Roughly half the world's population speaks languages derived from a shared linguistic source known as Proto-Indo-European. But who were the early speakers of this ancient mother tongue, and how did they manage to spread it around the globe? Until now their identity has remained a tantalizing mystery to linguists, archaeologists, and even Nazis seeking the roots of the Aryan race. The Horse, the Wheel, and Language lifts the veil that has long shrouded these original Indo-European speakers, and reveals how their domestication of horses and use of the wheel spread language and transformed civilization. Linking prehistoric archaeological remains with the development of language, David Anthony identifies the prehistoric peoples of central Eurasia's steppe grasslands as the original speakers of Proto-Indo-European, and shows how their innovative use of the ox wagon, horseback riding, and the warrior's chariot turned the Eurasian steppes into a thriving transcontinental corridor of communication, commerce, and cultural exchange.
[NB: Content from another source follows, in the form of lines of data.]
crystal & space group & case & theory & remark & result \\
\hline
La$_3$Y$_3$Zn$_3$AlSn$_2$ & Imm2 & on the lattice of La3Y3Zn3AlGa2 & MACE-MPA-0 (machine-learned potential) & without LO-TO splitting & top optical phonon 221 cm⁻¹ \\
MgNbSb & P4/nmm & - & PET-OMAD-S (machine-learned potential) & doubtful: the cell is unstable against strain in DFT & bulk modulus 81 GPa \\
GaAl$_2$BN$_4$ & I-42m & -1% biaxial strain in the (001) plane & DFT-r2SCAN & - & lattice constant a 4.203 Å; lattice constant c 8.383 Å; density 4.274 g/cm³; mean distance to the nearest neighbour 1.720 Å; shortest distance from N to its first shell of neighbours 1.613 Å; longest distance from N to its first shell of neighbours 1.613 Å \\
ordered Sn$_{0.5}$Ge$_{0.5}$Te$_{1.75}$Se$_{0.25}$ & P1 & - & DFT-PBEsol & - & calculated band gap 0.00 eV \\
La$_2$Ni$_2$GeAs & P-6m2 & - & DFT-PBEsol & - & density of states within about 0.2 eV of the Fermi level 0.659 states/eV per atom; shear modulus (Hill average) 37.91 GPa; Young's modulus (Hill average) 101.1 GPa; elastic constant C11 160.1 GPa; elastic constant C12 98.99 GPa; elastic constant C13 69.52 GPa \\
NbW$_5$Ta$_2$ & I4/mmm & - & DFT (LDA) & - & energy of formation -0.10 eV per atom \\
HgBeZn2S2Se2 & P2 & +3% shear strain between [001] and [010] & DFT-HSE06 & - & mean distance to the nearest neighbour 2.285 Å; shortest distance from Hg to its first shell of neighbours 2.532 Å; longest distance from Hg to its first shell of neighbours 2.607 Å \\
GeSi$_5$ & Imm2 & - & PET-MAD-S 1.6 (machine-learned potential) & - & volume 20.6 Å³ per atom \\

He explains how they spread their traditions and gave rise to important advances in copper mining, warfare, and patron-client political institutions, thereby ushering in an era of vibrant social change. Anthony also describes his fascinating discovery of how the wear from bits on ancient horse teeth reveals the origins of horseback riding. The Horse, the Wheel, and Language solves a puzzle that has vexed scholars for two centuries--the source of the Indo-European languages and English--and recovers a magnificent and influential civilization from the past.